You are viewing a plain text version of this content. The canonical link for it is here.

Posted to user@tika.apache.org by Vincent <vi...@openindex.io> on 2016/10/17 11:37:55 UTC

Error parsing PDFs

Hi all,

I have some trouble using Tika to parse some PDFs. I crawl them with 
Nutch 1.11, using parse-tika.
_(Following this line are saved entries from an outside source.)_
Os 2.941 25.938 16.492
Zr 5.76 4.644 16.582
Zr -0.023 4.66 16.661
Zr 7.666 11.614 16.716
Zr -1.897 18.914 16.667
Zr 3.868 18.954 16.714
Zr 0.02 26.048 16.718
Zr 5.706 26.035 16.676
Zr 1.609 11.569 16.82
Os 0.74 2.215 17.186
Os 2.61 9.218 17.236
Os 8.315 9.23 17.227
Os 4.76 16.163 17.172
Os -1.206 16.443 17.241
Os 0.7 23.546 17.16
Os 6.497 23.578 17.209
Zr 9.505 2.097 17.344
Zr 3.632 2.085 17.351
Zr -0.063 9.012 17.411
Zr 5.707 9.038 17.401
Zr -1.892 23.409 17.376
Zr 3.92 23.435 17.448
Zr 7.625 16.479 17.476
Zr 3.398 13.987 17.664
Zr 1.394 16.54 17.841

A (211) slab (56 Os and 70 Zr atoms), relaxed in r2SCAN with the first 48 atoms held:
126
Lattice="11.4167 0 0 0 18.6434 0 0 0 25.6328" pbc="T T F"
Zr 7.63 2.318 11.334
Os 10.487 2.338 11.315
Zr 7.63 16.326 11.334
Os 10.487 16.306 11.315
Zr 1.903 2.33 11.365
Os 4.76 2.329 11.369
Os 4.78 6.935 11.398
Zr 7.609 6.958 11.384
Os 10.411 6.984 11.369
Os 4.78 11.708 11.398
Zr 7.609 11.686 11.384
Os 10.411 11.659 11.369
Zr 1.903 16.313 11.365
Os 4.76 16.314 11.369
Zr 1.782 6.843 11.451
Zr 1.782 11.801 11.451
Zr 3.146 9.322 11.885
Zr 5.587 0 12.539
Os 8.586 0 12.645
Os 2.8 0 12.702
Zr 11.415 0 12.672
Os 2.864 4.614 12.738
Zr 0 4.661 12.711
Os 8.56 4.657 12.713
Os 8.559 9.322 12.707
Zr 11.381 9.322 12.696
Zr 0 13.983 12.711
Os 2.864 14.03 12.738
Os 8.56 13.987 12.713
Zr 5.737 4.591 12.751
Zr 5.737 14.052 12.751
Zr 5.83 9.322 12.882
Zr 9.635 2.479 13.97
Zr 9.635 16.165 13.97
Os 0.947 2.327 14.058
Zr 3.77 2.318 14.063
Os 0.954 6.994 14.053
Zr 3.824 6.958 14.061
Os 6.682 6.952 14.087
Zr 9.514 6.991 14.056
Os 0.954 11.649 14.053
Zr 3.824 11.686 14.061
Os 6.682 11.692 14.087
Zr 9.514 11.652 14.056
Os 0.947 16.316 14.058
Zr 3.77 16.326 14.063
Zr 6.952 1.615 14.469
Zr 6.952 17.028 14.469
Zr 2.04 0 7.593
Zr 6.055 6.368 8.46
Zr 6.055 12.276 8.46
Zr 0.002 2.431 8.735
Zr 0.002 16.212 8.735
Zr 5.589 2.291 8.752
Zr 11.305 6.952 8.834
Zr 11.305 11.692 8.834
Zr 5.589 16.352 8.752
Os 2.797 2.19 8.865
Os 2.797 16.453 8.865
Os 8.623 2.343 8.98
Os 8.572 7.026 9.001
Os 8.572 11.617 9.001
Os 8.623 16.3 8.98
Zr 3.51 7.78 9.171
Zr 3.51 10.863 9.171
Zr 6.17 9.322 9.664
Zr 9.481 0 9.854
Zr 3.716 4.631 9.928
Zr 9.42 4.648 9.946
Zr 3.716 14.012 9.928
Zr 9.42 13.995 9.946
Os 0.862 0 9.969
Zr 3.786 0 10.028
Os 6.547 0 10.002
Zr 9.466 9.322 9.982
Os 6.536 4.534 10.129
Os 0.84 4.712 10.108
Os 0.84 13.932 10.108
Os 6.536 14.109 10.129
Os 1.009 9.322 10.182
Zr 1.933 9.322 15.304
Zr 1.784 0 15.38
Os 4.79 0 15.408
Os 4.732 4.647 15.395
Zr 1.897 4.684 15.408
Zr 7.594 4.68 15.448
Os 10.442 4.707 15.386
Os 4.764 9.322 15.356
Zr 7.653 9.322 15.447
Os 10.465 9.322 15.353
Os 10.442 13.936 15.386
Zr 1.897 13.96 15.408
Os 4.732 13.997 15.395
Zr 7.594 13.963 15.448
Zr 9.947 0 15.844
Os 8.548 2.257 16.504
Os 8.548 16.386 16.504
Os 2.918 2.337 16.703
Os 2.992 7.021 16.657
Os 8.716 6.998 16.686
Os 2.992 11.623 16.657
Os 8.716 11.645 16.686
Os 2.918 16.306 16.703
Zr 0.085 2.436 16.813
Zr 0.083 7.016 16.778
Zr 5.766 7.008 16.811
Zr 0.083 11.628 16.778
Zr 5.766 11.635 16.811
Zr 0.085 16.207 16.813
Zr 5.567 2.467 16.977
Zr 5.567 16.177 16.977
Zr 7.297 0 17.492
Os 0.643 0 17.636
Os 0.922 9.322 17.688
Os 0.819 4.696 17.792
Os 6.468 4.707 17.834
Os 6.54 9.322 17.768
Os 0.819 13.948 17.792
Os 6.468 13.936 17.834
Zr 3.647 0 17.908
Zr 3.774 4.773 18.035
Zr 9.541 4.796 17.988
Zr 3.855 9.322 17.974
Zr 9.62 9.322 17.977
Zr 9.541 13.848 17.988
Zr 3.774 13.87 18.035

A (100) slab (56 Os and 70 Zr atoms), relaxed in r2SCAN with the first 48 atoms held:
126
Lattice="13.1829 0 0 0 13.1829 0 0 0 28.2818" pbc="T T F"
Zr 5.449 5.449 11.987
Zr 7.734 7.734 11.987
Os 8.267 1.609 12.521
Os 11.536 1.647 12.498
Os 1.676 1.676 12.455
Os 4.944 1.653 12.492
Os 1.653 4.944 12.492
Os 8.279 4.904 12.533
Os 11.573 4.915 12.521
Os 11.53 8.238 12.492
Os 1.609 8.267 12.521
Os 4.904 8.279 12.533
Os 1.647 11.536 12.498
Os 8.238 11.53 12.492
Os 11.507 11.507 12.455
Os 4.915 11.573 12.521
Zr 0 0 13.931
Zr 3.311 0.033 14.126
Zr 6.591 0 14.141
Zr 0.033 3.311 14.126
Zr 3.345 3.345 14.091
Zr 0 6.591 14.141
Zr 9.838 9.838 14.091
Zr 13.15 9.872 14.126
Zr 9.872 13.15 14.126
Zr 9.937 3.246 14.19
Zr 6.624 3.281 14.156
Zr 3.281 6.624 14.156
Zr 9.902 6.559 14.156
Zr 3.246 9.937 14.19
Zr 6.559 9.902 14.156
Zr 6.591 6.591 14.351
Os 1.688 1.688 15.749
Os 11.495 11.495 15.749
Os 8.244 1.647 15.79
Os 4.982 1.676 15.761
Os 4.944 4.944 15.784
Os 8.267 4.915 15.827
Os 11.536 4.938 15.79
Os 1.676 4.982 15.761
Os 1.647 8.244 15.79
Os 8.238 8.238 15.784
Os 11.507 8.201 15.761
Os 4.915 8.267 15.827
Os 4.938 11.536 15.79
Os 8.201 11.507 15.761
Zr 12.041 1.142 16.294
Zr 1.142 12.041 16.294
Zr 0 0 7.684
Zr 9.883 0.123 7.705
Zr 13.06 3.3 7.705
Zr 3.396 3.396 7.73
Zr 9.787 9.787 7.73
Zr 0.123 9.883 7.705
Zr 3.3 13.06 7.705
Zr 6.591 0 7.763
Zr 0 6.591 7.763
Os 1.668 1.668 9.114
Os 11.515 11.515 9.114
Os 4.807 1.606 9.156
Os 11.61 1.573 9.199
Os 1.606 4.807 9.156
Zr 7.712 5.471 9.176
Zr 5.471 7.712 9.176
Os 11.576 8.376 9.156
Os 1.573 11.61 9.199
Os 8.376 11.576 9.156
Os 8.233 1.483 9.274
Os 11.7 4.95 9.274
Os 1.483 8.233 9.274
Os 4.95 11.7 9.274
Os 5.034 5.034 9.472
Os 8.149 8.149 9.472
Zr 6.654 3.107 10.747
Zr 9.885 3.298 10.703
Zr 10.076 6.529 10.747
Zr 3.107 6.654 10.747
Zr 3.298 9.885 10.703
Zr 6.529 10.076 10.747
Zr 0 0 10.833
Zr 3.302 0 10.873
Zr 6.591 0 10.902
Zr 9.881 0 10.873
Zr 0 3.302 10.873
Zr 3.296 3.296 10.851
Zr 0 6.591 10.902
Zr 0 9.881 10.873
Zr 9.887 9.887 10.851
Zr 6.588 3.295 17.407
Zr 9.876 3.307 17.43
Zr 3.295 6.588 17.407
Zr 9.888 6.595 17.407
Zr 3.307 9.876 17.43
Zr 6.595 9.888 17.407
Zr 3.509 0.034 17.528
Zr 3.297 3.297 17.537
Zr 0.034 3.509 17.528
Zr 6.591 6.591 17.48
Zr 13.149 9.674 17.528
Zr 9.886 9.886 17.537
Zr 9.674 13.149 17.528
Zr 6.591 0 17.571
Zr 0 6.591 17.571
Os 11.645 1.538 18.807
Os 1.538 11.645 18.807
Os 5.009 1.736 18.906
Os 1.736 5.009 18.906
Os 11.446 8.174 18.906
Os 8.174 11.446 18.906
Zr 1.13 1.13 19.036
Zr 12.052 12.052 19.036
Os 8.246 1.88 19.083
Os 11.303 4.937 19.083
Os 5.017 5.017 19.107
Os 1.88 8.246 19.083
Os 8.166 8.166 19.107
Os 4.937 11.303 19.083
Os 8.234 4.949 19.185
Os 4.949 8.234 19.185
Zr 6.523 3.214 20.547
Zr 9.984 3.198 20.533
Zr 3.214 6.523 20.547
Zr 9.969 6.66 20.547
Zr 3.198 9.984 20.533
Zr 6.66 9.969 20.547
Zr 6.591 6.591 20.63

A (110) slab (56 Os and 70 Zr atoms), relaxed in r2SCAN with the first 63 atoms held:
126
Lattice="11.4167 0 0 -3.8056 10.7638 0 0 0 32.028" pbc="T T F"
Zr 0.019 0.027 12.14
Os 2.876 0.019 12.114
Os -0.941 2.718 12.114
Zr 1.931 2.731 12.091
Zr 5.708 0 12.161
Os 4.755 2.693 12.157
Zr 7.611 2.691 12.161
Zr -1.903 5.382 12.161
Os 0.954 5.381 12.157
Zr 3.824 5.409 12.182
Os 6.682 5.401 12.208
Zr 0 8.073 12.161
Os 2.864 8.1 12.208
Zr 5.737 8.113 12.231
Os 8.56 8.075 12.165
Os 4.76 10.763 12.165
Zr 9.393 1.431 14.343
Zr -1.782 9.333 14.343
Os 0.974 1.378 14.435
Os 6.605 1.35 14.484
Zr 3.804 1.365 14.458
Zr 0.019 4.041 14.458
Zr 5.708 4.036 14.491
Os 8.566 4.033 14.494
Os 2.876 4.068 14.452
Os -0.929 6.677 14.484
Zr 1.903 6.727 14.491
Os 4.76 6.732 14.492
Zr 7.63 6.696 14.504
Os 0.947 9.42 14.494
Zr 3.77 9.426 14.504
Zr 6.952 9.831 15.206
Zr 1.978 0 16.822
Zr 5.623 0 16.822
Os 8.494 0 16.822
Zr -0.659 1.865 16.822
Os 4.753 2.687 16.822
Zr 7.575 2.676 16.822
Zr 2.024 2.862 16.822
Zr -1.874 5.301 16.822
Os 6.67 5.328 16.822
Os 0.949 5.377 16.822
Zr 3.806 5.382 16.822
Zr 5.587 7.901 16.822
Os -2.831 8.008 16.822
Zr -0.002 8.034 16.822
Os 2.8 8.064 16.822
Zr 6.952 9.831 18.437
Os 8.566 4.033 19.149
Zr 7.63 6.696 19.14
Os 0.947 9.42 19.149
Zr 3.77 9.426 19.14
Os 6.605 1.35 19.159
Os 0.974 1.378 19.208
Zr 3.804 1.365 19.186
Zr 0.019 4.041 19.186
Zr 5.708 4.036 19.152
Os 2.876 4.068 19.192
Os -0.929 6.677 19.159
Zr 1.903 6.727 19.152
Os 4.76 6.732 19.151
Zr 9.393 1.431 19.301
Zr -1.782 9.333 19.301
Zr 5.899 5.193 7.183
Zr 2.93 7.293 7.183
Zr 1.786 2.525 7.302
Zr 7.738 2.53 7.501
Zr 9.467 5.355 7.519
Zr -0.194 8.139 7.501
Zr 5.801 8.203 7.512
Zr 1.893 10.71 7.519
Zr 7.592 10.737 7.465
Os 2.804 0.025 7.709
Os -0.911 2.652 7.709
Os 8.499 8.005 7.722
Os 4.714 10.681 7.722
Os 4.9 2.807 7.764
Os 1.014 5.555 7.764
Zr 3.173 4.487 8.952
Os 6.674 1.306 9.849
Zr 9.537 1.324 9.837
Os 0.964 1.363 9.815
Zr 3.796 1.352 9.795
Zr 0.01 4.029 9.795
Os 8.572 4.047 9.812
Os -0.993 6.727 9.849
Zr 7.585 6.717 9.825
Zr -1.931 9.433 9.837
Os 0.958 9.43 9.812
Zr 3.804 9.39 9.825
Os 4.728 6.686 9.86
Os 6.661 9.42 9.872
Zr 5.851 3.98 9.964
Zr 1.802 6.843 9.964
Os 8.572 0.016 21.448
Os 6.657 5.41 21.449
Os -2.842 8.087 21.448
Os 2.882 8.08 21.449
Zr 5.735 8.111 21.434
Os 2.881 0.008 21.527
Os -0.953 2.719 21.527
Zr 1.928 2.726 21.508
Os 4.743 2.715 21.516
Zr 7.582 2.715 21.511
Os 0.979 5.377 21.516
Zr 3.811 5.389 21.529
Zr 9.493 5.41 21.479
Zr 0.032 8.054 21.511
Zr 1.936 10.753 21.479
Zr 0.039 0.055 21.56
Os 6.793 1.289 23.59
Os 8.51 4.069 23.595
Os 4.728 6.687 23.595
Os -1.049 6.835 23.59
Os 1 9.379 23.595
Os 6.676 9.441 23.554
Os 1.147 1.621 23.69
Zr 3.978 1.179 23.823
Zr -0.215 4.144 23.823
Zr 5.811 4.069 23.826
Zr 1.899 6.835 23.826
Zr 7.582 6.774 23.839
Zr 3.859 9.406 23.839
Zr 9.525 1.345 23.87
Zr -1.907 9.428 23.87
Zr 2.685 3.797 24.301

A (321) slab (84 Os and 105 Zr atoms), relaxed in r2SCAN with the first 78 atoms held:
189
Lattice="11.4167 0 0 -3.8056 28.4783 0 0 0 25.4237" pbc="T T F"
Zr 5.83 10.841 10.799
Zr 7.575 17.802 10.841
Zr 3.824 24.937 10.826
Os 6.682 24.921 10.804
Zr 3.824 3.534 10.877
Os 6.682 3.51 10.865
Os 0.954 3.564 10.855
Zr 9.514 3.56 10.855
Zr -0.036 10.666 10.86
Os 8.559 10.676 10.856
Os 4.753 17.8 10.851
Zr -1.903 24.919 10.855
Os 0.954 24.919 10.859
Zr 2.024 17.767 11.023
Zr 3.146 9.899 11.125
Zr 1.903 1.017 11.736
Os 4.76 1.015 11.74
Zr 7.63 1.011 11.703
Os 10.487 1.034 11.688
Os 0.882 8.137 11.736
Zr 5.784 8.137 11.736
Zr 9.428 8.137 11.736
Zr 0.019 15.222 11.734
Zr 5.708 15.256 11.736
Os 8.566 15.26 11.733
Os 4.755 22.38 11.739
Zr 7.611 22.376 11.736
Os 2.876 15.211 11.759
Os -0.941 22.417 11.771
Zr 1.931 22.437 11.789
Zr 1.782 26.985 12.448
Os 4.78 5.532 12.638
Zr 7.609 5.557 12.629
Os 10.411 5.586 12.619
Os 0.954 12.71 12.615
Zr 3.824 12.729 12.647
Zr 9.514 12.714 12.617
Os 6.682 12.756 12.644
Zr 5.708 19.833 12.617
Os 8.566 19.831 12.613
Zr 0.019 19.865 12.628
Os -1.006 26.954 12.608
Os 4.78 26.965 12.553
Zr 7.609 26.96 12.579
Zr 1.782 5.432 12.673
Os 2.876 19.866 12.655
Zr -1.874 17.306 13.418
Os 6.67 17.301 13.444
Zr 5.83 24.28 13.385
Os 2.864 3 13.515
Zr 5.737 2.975 13.524
Os 8.56 3.047 13.499
Zr 0 3.051 13.497
Os -1.006 10.177 13.503
Os 4.78 10.22 13.54
Zr 7.609 10.2 13.523
Os 0.949 17.291 13.493
Zr 3.806 17.29 13.497
Os -2.858 24.413 13.5
Zr -0.036 24.421 13.507
Zr 3.146 7.784 13.568
Zr 1.782 10.3 13.61
Zr 3.146 25.034 14.038
Zr 9.635 0.67 14.322
Os -0.929 14.75 14.328
Zr 7.63 14.766 14.35
Os 0.947 0.505 14.379
Zr 3.77 0.495 14.383
Zr -0.036 7.631 14.364
Os 8.559 7.629 14.375
Zr 1.903 14.748 14.378
Os 4.76 14.748 14.383
Zr 3.824 21.842 14.4
Os 6.682 21.818 14.388
Zr -1.903 21.867 14.378
Os 0.954 21.872 14.378
Zr 5.83 7.596 14.547
Zr 3.146 28.207 14.649
Zr -1.733 27.91 7.563
Zr -0.455 19.879 7.704
Zr 1.685 17.733 7.928
Zr 7.616 25.315 8.245
Zr 7.637 3.918 8.289
Zr 1.858 3.955 8.334
Zr 9.516 11.173 8.312
Zr 3.839 11.323 8.269
Zr 1.822 25.42 8.309
Os 6.885 11.05 8.446
Zr 5.748 18.235 8.367
Os -0.964 25.54 8.43
Os 4.89 3.869 8.529
Os 10.649 3.965 8.512
Os 4.875 25.237 8.512
Zr 1.523 8.687 8.647
Os 1.161 11.131 8.568
Os 8.765 18.336 8.551
Zr -1.99 15.531 8.948
Zr 5.687 1.414 9.039
Zr 7.655 8.629 8.999
Zr 5.672 22.802 9.029
Zr -0.098 1.513 9.081
Zr 3.893 15.629 9.116
Zr -0.032 22.937 9.098
Os 2.735 1.447 9.186
Os -2.955 23.002 9.24
Os 8.452 1.567 9.272
Os -1.084 8.725 9.291
Os 6.605 15.865 9.268
Os 2.743 22.954 9.312
Os 4.634 8.705 9.444
Os 0.974 15.873 9.378
Zr 5.806 5.925 9.75
Zr 7.529 13.27 9.849
Zr 5.646 27.459 9.775
Zr -0.173 6.146 9.868
Os 0.773 20.259 9.946
Zr 3.675 20.391 9.923
Os -2.914 27.457 9.912
Os 8.431 6.035 10.027
Os -1.057 13.198 10.036
Zr 1.876 13.171 9.987
Os 6.45 20.272 10.029
Zr -2.159 20.546 9.968
Os 2.771 27.413 9.98
Zr -0.01 27.476 9.966
Os 4.633 13.167 10.073
Zr -0.758 17.917 10.166
Zr 3.027 6.722 10.338
Os 6.665 5.03 15.224
Os 0.963 5.1 15.188
Zr 3.811 5.077 15.234
Zr -0.046 12.226 15.229
Os -0.974 19.299 15.177
Zr 1.842 19.336 15.224
Zr 7.61 19.28 15.24
Zr -2.044 26.428 15.22
Zr 9.505 5.092 15.251
Os 2.88 12.24 15.312
Os 8.534 12.237 15.259
Zr 5.736 12.253 15.265
Os 4.784 19.299 15.287
Os 1.105 26.457 15.403
Zr 6.114 26.356 15.661
Os 4.698 23.979 15.907
Os 8.611 16.768 16.001
Os 2.927 16.872 16.014
Os 4.88 2.549 16.054
Os 10.597 2.624 16.07
Os 1.109 9.734 16.091
Os 6.791 9.712 16.093
Zr 5.784 16.81 16.079
Os -0.855 23.943 16.057
Zr 7.682 2.531 16.241
Zr 9.641 9.602 16.213
Zr 0.051 16.76 16.224
Zr 2.01 2.544 16.262
Zr 3.928 9.706 16.298
Zr 1.849 23.584 16.337
Zr 7.767 23.76 16.267
Os 4.709 28.363 16.678
Os -0.858 7.022 16.815
Os 4.793 7.083 16.794
Os 0.969 14.151 16.809
Os 8.561 21.191 16.796
Os -0.984 28.321 16.805
Os 2.922 21.125 16.884
Zr 1.907 7.21 17.015
Zr -1.778 14.287 17.002
Zr 3.633 14.404 17.032
Zr 5.735 21.305 16.958
Zr 0.062 0.217 17.058
Zr 7.662 7.183 17.106
Zr -0.122 21.344 17.101
Zr 3.218 26.15 17.161
Zr 5.3 0.309 17.373
Os -3.314 26.131 17.431
Os 2.665 4.783 17.542
Os -1.033 11.76 17.545
Zr 6.583 14.177 17.512
Os 8.35 4.7 17.578
Os 0.673 18.936 17.562
Os 4.977 12.169 17.712
Zr -1.969 18.782 17.717
Zr 3.6 18.772 17.722
Zr -0.232 25.908 17.742
Zr 0.027 4.617 17.767
Zr 5.739 4.591 17.755
Zr 7.738 11.434 17.841
Zr 1.895 11.82 17.781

Some documents will get parsed correctly, 
but most won't, and the error isn't very clear to me:

org.apache.tika.metadata.PropertyTypeException: xmpMM:DocumentID : SIMPLE
         at org.apache.tika.metadata.Metadata.add(Metadata.java:338)
         at 
org.apache.tika.parser.image.xmp.JempboxExtractor.addMetadata(JempboxExtractor.java:199)
         at 
org.apache.tika.parser.image.xmp.JempboxExtractor.extractXMPMM(JempboxExtractor.java:145)
         at 
org.apache.tika.parser.pdf.PDFParser.extractMetadata(PDFParser.java:216)
         at org.apache.tika.parser.pdf.PDFParser.parse(PDFParser.java:136)
         at 
org.apache.nutch.parse.tika.TikaParser.getParse(TikaParser.java:167)
         at 
org.apache.nutch.parse.ParseCallable.call(ParseCallable.java:35)
         at 
org.apache.nutch.parse.ParseCallable.call(ParseCallable.java:24)
         at java.util.concurrent.FutureTask.run(FutureTask.java:266)
         at 
java.util.concurrent.ThreadPoolExecutor.runWorker(ThreadPoolExecutor.java:1142)
         at 
java.util.concurrent.ThreadPoolExecutor$Worker.run(ThreadPoolExecutor.java:617)
         at java.lang.Thread.run(Thread.java:745)

I tested the document with PDFBox ExtractText, and it works fine.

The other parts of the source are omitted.